Theorem. The limit of a convergent sequence in a Hausdorff space is unique.
Proof. Let $a_n$ be a convergent sequence in a Hausdorf space. Suppose, for a contradiction, that it converges to two different points, $x$ and $y$. Thus, it follows from converges to $x$ that
\begin{align*}
\forall \epsilon > 0, \exists N, \forall n > N, |a_n – x | < \epsilon,
\end{align*}
which is otherwise stated that for all $n > N$, elements of the sequence lie in some open ball around $x$ with radius $\epsilon$.
From convergence to $y$, it follows that
\begin{align*}
\forall \epsilon > 0, \exists N, \forall n > N, |a_n – y| < \epsilon,
\end{align*}
otherwise stated that for all $n > N$, elements of the sequence lie in an open ball around $x$ with radius $\epsilon$.
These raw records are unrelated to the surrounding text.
Relaxed structures from a DFT study of the reaction Ru(dmbd)(CO)3 → Ru(dmbd)(CO)2* + CO (neutral ligand's displacement; dmbd = 2,3-dimethylbutadiene) on hydroxylated α-Al2O3(0001), with 15.3 bridging OH per nm²

They can include metastable forms and reference structures, such as a clean host or a free molecule. Learned potentials proposed many of the starting structures, and made any amorphous part.

A slab (Al49C8H31O86Ru), relaxed in r2SCAN+rVV10 with the first 35 atoms held:
175
Lattice="12.5758 0 0 -6.2879 10.891 0 0 0 27.5" pbc="T T F"
Al 0.001 0 6
Al 8.085 1.556 6
Al 3.594 3.112 6
Al -0.897 4.668 6
Al 7.187 6.224 6
Al 2.696 7.78 6
Al -1.796 9.335 6
O 11.002 0.59 6.137
O 1.299 1.069 6.137
O 3.871 1.453 6.137
O 6.511 2.146 6.137
O 9.383 2.625 6.137
O -0.621 3.009 6.137
O 2.019 3.702 6.137
O 4.892 4.181 6.137
O 7.464 4.565 6.137
O -2.472 5.258 6.137
O 0.401 5.737 6.137
O 2.972 6.121 6.137
O 5.612 6.814 6.137
O -4.091 7.293 6.137
O -1.519 7.677 6.137
O 1.121 8.369 6.137
O 3.994 8.848 6.137
O 6.565 9.233 6.137
O -3.37 9.925 6.137
O -0.498 10.404 6.137
O 2.074 10.789 6.137
Al 5.391 1.038 7.002
Al 0.899 2.594 7.002
Al 8.984 4.149 7.002
Al 4.492 5.705 7.002
Al 0.001 7.261 7.002
Al -4.491 8.817 7.002
Al 3.594 10.373 7.002
Al 2.695 0.519 7.282
Al 10.78 2.075 7.281
Al 6.29 3.631 7.281
Al 1.797 5.186 7.281
Al -2.695 6.743 7.28
Al 5.391 8.299 7.281
Al 0.899 9.855 7.28
O 4.275 0.067 8.28
O 6.789 0.559 8.277
O 9.598 0.932 8.278
O -0.216 1.622 8.279
O 2.297 2.119 8.284
O 5.108 2.492 8.282
O 7.869 3.176 8.279
O 10.382 3.671 8.276
O 0.618 4.044 8.283
O 3.378 4.73 8.283
O 5.888 5.224 8.28
O 8.699 5.6 8.277
O -1.116 6.29 8.277
O 1.399 6.782 8.276
O 4.207 7.154 8.278
O 6.97 7.844 8.279
O -3.092 8.339 8.277
O -0.285 8.713 8.277
O 2.479 9.4 8.278
O 4.992 9.893 8.278
O -4.775 10.268 8.278
Al -0.9 4.667 9.149
Al 2.694 7.778 9.147
Al -1.797 9.335 9.15
Al 0.001 0 9.152
Al 8.087 1.554 9.151
Al 3.597 3.11 9.154
Al 7.188 6.221 9.151
Al 5.391 1.038 9.611
Al 0.897 2.596 9.615
Al 8.98 4.148 9.612
Al 4.491 5.707 9.611
Al -0.006 7.266 9.607
Al -4.495 8.815 9.611
Al 3.592 10.371 9.612
O 8.361 0.118 10.463
O 11.186 0.475 10.468
O 1.111 0.965 10.463
O 3.87 1.68 10.458
O 6.697 2.034 10.466
O 9.199 2.518 10.465
O -0.623 3.231 10.461
O 2.211 3.601 10.491
O 4.696 4.085 10.493
O 7.462 4.786 10.461
O -2.29 5.143 10.468
O 0.202 5.632 10.451
O 2.967 6.327 10.462
O 5.802 6.701 10.46
O 8.3 7.186 10.465
O -1.521 7.901 10.463
O 1.306 8.258 10.46
O 3.807 8.736 10.461
O 6.565 9.455 10.463
O -3.187 9.812 10.463
O -0.683 10.299 10.465
Al 2.693 0.513 11.377
Al 10.782 2.071 11.388
Al 6.298 3.629 11.393
Al 1.766 5.197 11.369
Al -2.693 6.739 11.389
Al 5.394 8.294 11.388
Al 0.901 9.849 11.388
Al 12.553 0.016 11.727
Al 8.066 1.573 11.721
Al 3.58 3.12 11.731
Al -0.923 4.683 11.723
Al 7.168 6.243 11.721
Al 2.678 7.796 11.716
Al -1.819 9.354 11.721
O 4.223 7.303 12.53
O 6.941 0.44 12.609
H 4.823 0.599 12.64
O 9.606 1.098 12.568
O -0.422 1.541 12.627
O 2.45 1.994 12.596
O 5.121 2.648 12.563
O 7.664 3.093 12.625
O -2.041 3.552 12.613
O 0.631 4.218 12.552
O 6.044 5.111 12.606
H 3.96 5.283 12.636
O 8.707 5.764 12.565
O -1.319 6.208 12.624
O 1.538 6.665 12.563
H -0.567 6.825 12.639
O 6.763 7.762 12.627
O -2.946 8.223 12.605
O -0.279 8.88 12.573
O 2.273 9.311 12.628
O 5.134 9.774 12.603
O -4.767 10.439 12.569
O -2.22 10.878 12.62
H 0.332 2.153 12.652
H 8.415 3.709 12.658
O 3.205 4.664 12.731
H 7.515 8.378 12.656
H 3.03 9.921 12.657
H 7.335 0.163 13.44
H 2.831 1.653 13.408
H -1.645 3.264 13.439
H 6.432 4.833 13.44
H 1.85 6.4 13.435
H -2.565 7.945 13.442
H 5.496 9.483 13.443
H 9.77 1.355 13.474
H 5.322 2.833 13.48
H 0.795 4.464 13.471
H 8.87 6.002 13.477
H 4.388 7.417 13.465
H -0.129 9.169 13.473
H -4.604 10.69 13.479
H 0.647 6.326 15.01
H 2.333 7.491 15.011
Ru 2.998 4.743 15.055
C 2.611 2.928 15.346
C 4.831 4.48 15.357
H 0.062 4.671 15.449
C 0.892 5.373 15.469
C 3.127 6.926 15.492
H 4.081 7.449 15.494
O 2.348 1.853 15.681
O 5.938 4.36 15.669
C 1.69 5.34 16.664
C 2.861 6.164 16.677
H 0.671 3.653 17.497
H 4.782 6.542 17.54
C 1.303 4.477 17.828
C 3.791 6.214 17.853
H 2.161 4.061 18.354
H 3.891 5.254 18.357
H 0.724 5.07 18.543
H 3.418 6.94 18.582

A slab (Al49C8H31O86Ru), relaxed in r2SCAN+rVV10 with the first 35 atoms held:
175
Lattice="12.5758 0 0 -6.2879 10.891 0 0 0 27.5" pbc="T T F"
Al 0.001 0 6
Al 8.085 1.556 6
Al 3.594 3.112 6
Al -0.897 4.668 6
Al 7.187 6.224 6
Al 2.696 7.78 6
Al -1.796 9.335 6
O 11.002 0.59 6.137
O 1.299 1.069 6.137
O 3.871 1.453 6.137
O 6.511 2.146 6.137
O 9.383 2.625 6.137
O -0.621 3.009 6.137
O 2.019 3.702 6.137
O 4.892 4.181 6.137
O 7.464 4.565 6.137
O -2.472 5.258 6.137
O 0.401 5.737 6.137
O 2.972 6.121 6.137
O 5.612 6.814 6.137
O -4.091 7.293 6.137
O -1.519 7.677 6.137
O 1.121 8.369 6.137
O 3.994 8.848 6.137
O 6.565 9.233 6.137
O -3.37 9.925 6.137
O -0.498 10.404 6.137
O 2.074 10.788 6.137
Al 5.39 1.038 7.002
Al 0.899 2.594 7.002
Al 8.984 4.149 7.002
Al 4.492 5.705 7.002
Al 0.001 7.261 7.002
Al -4.49 8.817 7.002
Al 3.594 10.373 7.002
Al 2.695 0.519 7.282
Al 10.78 2.074 7.281
Al 6.29 3.631 7.281
Al 1.797 5.187 7.281
Al -2.695 6.742 7.28
Al 5.391 8.299 7.281
Al 0.899 9.855 7.28
O 4.275 0.067 8.28
O 6.789 0.559 8.277
O 9.598 0.932 8.278
O -0.216 1.622 8.28
O 2.297 2.119 8.284
O 5.108 2.492 8.282
O 7.869 3.176 8.279
O 10.382 3.67 8.277
O 0.618 4.045 8.283
O 3.378 4.73 8.283
O 5.888 5.224 8.281
O 8.699 5.6 8.278
O -1.116 6.29 8.277
O 1.399 6.782 8.276
O 4.207 7.154 8.279
O 6.971 7.844 8.279
O -3.092 8.339 8.277
O -0.284 8.713 8.278
O 2.479 9.4 8.278
O 4.992 9.893 8.278
O -4.775 10.269 8.278
Al -0.9 4.667 9.15
Al 2.694 7.778 9.148
Al 0.001 0 9.152
Al 8.087 1.554 9.151
Al 3.598 3.11 9.154
Al 7.188 6.221 9.152
Al -1.796 9.335 9.15
Al 5.391 1.038 9.611
Al 0.897 2.597 9.615
Al 8.98 4.148 9.612
Al 4.491 5.707 9.611
Al -0.006 7.266 9.607
Al -4.494 8.815 9.611
Al 3.592 10.371 9.612
O 8.361 0.118 10.463
O 11.186 0.475 10.468
O 1.112 0.965 10.463
O 3.87 1.679 10.458
O 6.697 2.034 10.465
O 9.199 2.518 10.465
O -0.623 3.231 10.462
O 2.211 3.601 10.491
O 4.696 4.085 10.493
O 7.462 4.786 10.461
O -2.291 5.143 10.468
O 0.202 5.632 10.452
O 2.967 6.328 10.462
O 5.802 6.701 10.461
O 8.3 7.186 10.465
O -1.521 7.901 10.463
O 1.306 8.258 10.46
O 3.807 8.737 10.461
O 6.565 9.456 10.464
O -3.187 9.813 10.464
O -0.683 10.299 10.465
Al 2.693 0.514 11.376
Al 10.782 2.07 11.388
Al 6.298 3.629 11.393
Al 1.766 5.197 11.37
Al -2.693 6.739 11.389
Al 5.395 8.294 11.388
Al 0.901 9.849 11.388
Al 12.554 0.016 11.727
Al 8.066 1.573 11.721
Al 3.58 3.121 11.731
Al -0.923 4.683 11.723
Al 7.167 6.243 11.722
Al 2.679 7.797 11.716
Al -1.82 9.354 11.721
O 4.223 7.303 12.53
O 6.941 0.44 12.609
H 4.825 0.598 12.638
O 9.606 1.097 12.568
O -0.422 1.54 12.627
O 2.453 1.994 12.597
O 5.122 2.648 12.561
O 7.664 3.093 12.625
O -2.041 3.552 12.614
O 0.63 4.219 12.555
O 6.044 5.11 12.607
H 3.957 5.285 12.639
O 8.707 5.764 12.565
O -1.319 6.208 12.624
O 1.538 6.666 12.561
H -0.567 6.824 12.64
O 6.764 7.762 12.628
O -2.946 8.222 12.605
O -0.28 8.88 12.573
O 2.273 9.311 12.629
O 5.134 9.773 12.602
O -4.768 10.44 12.571
O -2.219 10.878 12.62
H 0.332 2.154 12.654
H 8.415 3.709 12.659
O 3.203 4.664 12.729
H 7.516 8.378 12.657
H 3.029 9.922 12.657
H 7.334 0.165 13.441
H 2.842 1.651 13.404
H -1.643 3.263 13.439
H 6.429 4.831 13.442
H 1.84 6.401 13.437
H -2.565 7.945 13.442
H 5.497 9.483 13.442
H 9.77 1.356 13.474
H 5.329 2.826 13.478
H 0.79 4.472 13.472
H 8.871 6.002 13.478
H 4.388 7.42 13.465
H -0.13 9.17 13.473
H -4.611 10.702 13.478
H 0.682 6.394 15.015
H 2.407 7.499 15.013
Ru 2.986 4.734 15.052
C 2.535 2.932 15.337
C 4.808 4.413 15.355
H 0.047 4.755 15.44
C 0.899 5.429 15.465
C 3.182 6.911 15.498
H 4.153 7.401 15.503
O 2.235 1.867 15.669
O 5.912 4.256 15.66
C 1.693 5.366 16.662
C 2.889 6.154 16.68
H 0.615 3.711 17.484
H 4.825 6.447 17.543
C 1.277 4.509 17.82
C 3.818 6.171 17.857
H 2.119 4.058 18.342
H 3.871 5.214 18.372
H 0.72 5.117 18.541
H 3.48 6.923 18.576

A slab (Al49C8H31O86Ru), relaxed in r2SCAN+rVV10 with the first 35 atoms held:
175
Lattice="12.5758 0 0 -6.2879 10.891 0 0 0 27.5" pbc="T T F"
Al 0.001 0 6
Al 8.085 1.556 6
Al 3.594 3.112 6
Al -0.897 4.668 6
Al 7.187 6.224 6
Al 2.696 7.78 6
Al -1.796 9.335 6
O 11.002 0.59 6.137
O 1.299 1.069 6.137
O 3.871 1.453 6.137
O 6.511 2.146 6.137
O 9.383 2.625 6.137
O -0.621 3.009 6.137
O 2.019 3.702 6.137
O 4.892 4.181 6.137
O 7.464 4.565 6.137
O -2.472 5.258 6.137
O 0.401 5.737 6.137
O 2.972 6.121 6.137
O 5.612 6.814 6.137
O -4.091 7.293 6.137
O -1.519 7.677 6.137
O 1.121 8.369 6.137
O 3.994 8.848 6.137
O 6.565 9.233 6.137
O -3.37 9.925 6.137
O -0.498 10.404 6.137
O 2.074 10.788 6.137
Al 5.39 1.038 7.002
Al 0.899 2.594 7.002
Al 8.984 4.149 7.002
Al 4.492 5.705 7.002
Al 0.001 7.261 7.002
Al -4.49 8.817 7.002
Al 3.594 10.373 7.002
Al 2.695 0.518 7.281
Al 10.78 2.074 7.281
Al 6.29 3.631 7.28
Al 1.797 5.187 7.28
Al -2.695 6.743 7.281
Al 5.391 8.299 7.282
Al 0.899 9.855 7.28
O 4.276 0.065 8.28
O 6.788 0.559 8.278
O 9.598 0.932 8.279
O -0.216 1.622 8.279
O 2.297 2.119 8.281
O 5.108 2.491 8.279
O 7.868 3.176 8.281
O 10.381 3.67 8.277
O 0.617 4.045 8.281
O 3.378 4.733 8.279
O 5.889 5.225 8.279
O 8.699 5.6 8.278
O -1.115 6.289 8.278
O 1.401 6.781 8.28
O 4.206 7.154 8.281
O 6.97 7.844 8.279
O -3.092 8.338 8.277
O -0.283 8.712 8.279
O 2.478 9.401 8.279
O 4.992 9.894 8.278
O -4.774 10.268 8.278
Al 3.598 3.113 9.143
Al -0.901 4.665 9.149
Al 0.002 0 9.152
Al 8.087 1.553 9.153
Al 7.188 6.222 9.152
Al 2.695 7.781 9.151
Al -1.796 9.333 9.153
Al 5.39 1.034 9.611
Al 0.897 2.596 9.614
Al 8.978 4.148 9.613
Al 4.492 5.706 9.61
Al -0.005 7.265 9.609
Al -4.494 8.816 9.612
Al 3.591 10.373 9.612
O 8.361 0.119 10.464
O 11.185 0.476 10.468
O 1.111 0.962 10.46
O 3.866 1.674 10.453
O 6.694 2.032 10.468
O 9.197 2.519 10.467
O -0.624 3.232 10.461
O 2.214 3.608 10.475
O 4.697 4.08 10.476
O 7.459 4.786 10.464
O -2.29 5.144 10.466
O 0.207 5.633 10.459
O 2.975 6.325 10.481
O 5.798 6.702 10.462
O 8.299 7.186 10.465
O -1.521 7.9 10.463
O 1.309 8.251 10.467
O 3.806 8.739 10.459
O 6.563 9.455 10.462
O -3.186 9.811 10.466
O -0.682 10.297 10.467
Al 2.693 0.51 11.389
Al 10.781 2.071 11.39
Al 6.292 3.623 11.394
Al 1.772 5.192 11.373
Al -2.694 6.741 11.388
Al 5.394 8.295 11.384
Al 0.903 9.849 11.39
Al 12.553 0.017 11.725
Al 8.063 1.575 11.727
Al 3.582 3.105 11.703
Al -0.925 4.686 11.722
Al 7.164 6.241 11.723
Al 2.68 7.794 11.724
Al -1.816 9.356 11.726
O 0.634 4.211 12.54
O 6.942 0.438 12.611
O 9.605 1.099 12.57
O -0.419 1.541 12.627
O 2.417 2.008 12.553
H 0.339 2.151 12.628
O 5.112 2.644 12.56
O 7.659 3.097 12.628
O -2.04 3.554 12.612
O 6.019 5.114 12.588
O 8.704 5.763 12.566
O -1.322 6.207 12.623
O 1.56 6.648 12.594
O 4.222 7.327 12.562
O 6.764 7.762 12.624
O -2.943 8.222 12.609
H 7.518 8.375 12.65
O -0.275 8.873 12.568
O 2.273 9.312 12.628
O 5.138 9.776 12.607
O -4.769 10.431 12.565
O -2.225 10.878 12.627
H 4.806 0.613 12.662
H 8.406 3.719 12.655
O 3.237 4.614 12.749
H 3.991 5.235 12.658
H -0.573 6.825 12.652
H 3.027 9.926 12.658
H 7.332 0.157 13.442
H -1.655 3.282 13.448
H -2.557 7.938 13.441
H 5.513 9.496 13.446
H 9.772 1.355 13.477
H 2.693 1.827 13.454
H 5.208 2.982 13.454
H 0.813 4.412 13.461
H 6.316 4.861 13.464
H 8.877 6.001 13.476
H 1.882 6.395 13.465
H 4.377 7.641 13.453
H -0.105 9.123 13.476
H -4.576 10.661 13.474
H 3.765 1.747 15.104
Ru 3.227 4.49 15.085
H 5.483 2.754 15.232
C 3.78 6.267 15.32
H 1.98 1.846 15.492
C 1.437 4.934 15.464
C 2.956 2.319 15.553
C 5.258 3.747 15.615
H 6.121 4.408 15.616
O 4.166 7.313 15.626
O 0.397 5.168 15.913
C 3.202 3.08 16.739
C 4.407 3.852 16.77
H 1.227 2.801 17.514
H 5.474 5.495 17.63
C 2.216 3.09 17.868
C 4.779 4.715 17.938
H 2.136 4.059 18.356
H 3.918 5.19 18.407
H 2.525 2.358 18.62
H 5.282 4.106 18.696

Here is where my confusion comes in. From here, I know I need to draw on the definition of Hausdorff space. These are distinct points, and so there exist open sets around them containing the points, $x$ and $y$, where these sets are disjoint. This does not imply that every open set containing these points is disjoint. So, it seems that I need to say something to the effect that the definition of convergence allows me to create an open ball (I am using this interchangeable with open set, which I hope isn't incorrect; please correct me, if so) of any radius I want around
the points, and thus it clearly captures all such open sets. Thus, I can pick two separate $N$'s for each of these sets to form open balls of radius $\epsilon_1$ and $\epsilon_2$ around these points such that the sets are disjoint, which I know I can do via the definition of Hausdorff space. Since this would be true for an infinite number of $n$ past some arbitrary point $N$, it would not be possible to get "back inside" the opening ball around the other point. That's clearly a contradiction to the definition of convergence. Thus, if $a_n$ converges to $x$, it cannot converge to $y$, and if it converges to $y$, it cannot converge to $x$, so there is only a single possible limit point, which is unique.
How does this argument sound? Is there a better way to state it, or have I made an errors in logic?
Thanks in advance.
Best Answer
Suppose $x_n \rightarrow x$, then if $x \neq y$ there exists neighbourhoods $U,V$ of $x,y$ respectively that are disjoint by Hausdorfness. By the definition of convergence, $U$ must contain all but finitely many of the $x_n$, and so $V$ cannot, and so $x_n$ cannot converge to $y$, because $V$ is a neighbourhood of $y$ that does not contain all but finitely many of the $x_n$. I think you should use this definition of convergence of a sequence in a topological space, given in Munkres Topology.